What needs to be done: Begin at the line containing "Calculations on Ru2Ir2Co" in the data below and go on through the line containing "With PBEsol, we obtain for Rb2Pb2PAs", repeating each line exactly; include both ends and no other line.
═══ Dataset records ═══
First-principles data

Calculations on MoWCoAl6 (space group P2, #3) with EAM (force field) yield a lowest ω_opt(Γ) (< 0 if imaginary) of -46.02 cm^-1.

Calculations on RuNb3C2N2 (space group P3m1, #156) with BEEF-vdW yield a mean atomic volume of 11.1 A^3/atom.

Calculations on tialite (Al2TiO5) (-1.2% (001) biaxial strain) with r²SCAN yield a mean atomic volume of 10.0 A^3/atom.

With SevenNet-0 (machine-learned potential), we obtain for ZnInAsSe (space group R3m) (+4.5% biaxial strain in the (0001) plane) an energy relative to the unstrained structure of 25.21 meV per atom and an average in-plane stress (tensile positive) of 3.077 GPa.

Calculations on Ru2Ir2Co (space group R3m, #160) with PBEsol yield a net spin moment of 0.30 μ_B/atom.

With PBEsol, we obtain for Rb2Pb2PAs (space group P3m1, #156) an effective mass of electrons of 0.36 m₀.

With r²SCAN, we obtain for CuIn2AsSe2 (space group I-4m2, #119) an elastic stiffness c44 of 33.29 GPa, a ν_VRH of 0.319, a longitudinal acoustic velocity (polycrystalline average) of 4.054 km/s, a transverse sound velocity v_t of the polycrystalline aggregate of 2.091 km/s and a θ_D from the mean sound velocity of 235.7 K.

Calculations on HgZn5S5Se (space group P3m1, #156) with PBEsol yield a transverse sound velocity v_t of the polycrystalline aggregate of 2.356 km/s and a θ_D from the mean sound velocity of 286.4 K.

With MEAM (force field), we obtain for TiNi3 (space group Pmmn, #59) a mean atomic volume of 12.1 A^3/atom. Experiment gives TiNi3 (P63/mmc) a volume of 11.67 Å³/atom (diffraction).

Calculations on Ag4CuNiSn2 (space group Pm, #6) with PET-OMat-S (machine-learned potential) (remark: without LO-TO splitting) yield a highest phonon wavenumber at q = 0 (without LO–TO splitting) of 179 cm^-1.

With PBEsol, we obtain for GeZrO3 (space group P4mm, #99) a mean atomic volume of 13.8 A^3/atom.

Calculations on C10H10Cl4N2Pt (space group C2/m, #12) (2 GPa) with r2SCAN+D3(BJ) yield a cell parameter a of 9.738 Å, a lattice parameter b of 11.46 Å, a lattice constant c of 6.637 Å, a crystallographic density D_x of 2.886 g/cm^3, an average nearest-neighbor distance of 1.321 Å and a shortest bond length from Cl to its first coordination sphere of 2.298 Å. In the lab, C10H10Cl4N2Pt (C2/m) shows b = 11.695 Å (single crystal, 173 K, single-crystal X-ray diffraction, on the paper's own axes).

With rev-vdW-DF2, we obtain for Zr2NbSi2 (space group P4/mbm, #127) (uniaxial strain ∥ [110]: -3.6%) a DOS near E_F (about ±0.2 eV) of 0.426 states/eV per atom.

With PBEsol, we obtain for Co3PdNi4 (space group C2/m) (at 2.5 GPa) a DOS near E_F (about ±0.2 eV) of 1.117 states/eV per atom, a spin polarization near the Fermi level of -71.77 % and a maximum local spin moment of 1.713 Bohr magnetons.

Calculations on Tl2MnSnTe4 (space group I-42m, #121) (-1% (001) biaxial strain) with r²SCAN yield a maximum local spin moment of 4.371 Bohr magnetons, an energy relative to the unstrained structure of 1.015 meV per atom and an average in-plane stress (tensile positive) of -0.447 GPa.

Calculations on TiIrSi (space group Pnma, #62) (uniaxial strain ∥ [001]: +1%) with TPSS yield a DOS near E_F (about ±0.4 eV) of 0.648 states/eV per atom.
═══
Output:
Calculations on Ru2Ir2Co (space group R3m, #160) with PBEsol yield a net spin moment of 0.30 μ_B/atom.

With PBEsol, we obtain for Rb2Pb2PAs (space group P3m1, #156) an effective mass of electrons of 0.36 m₀.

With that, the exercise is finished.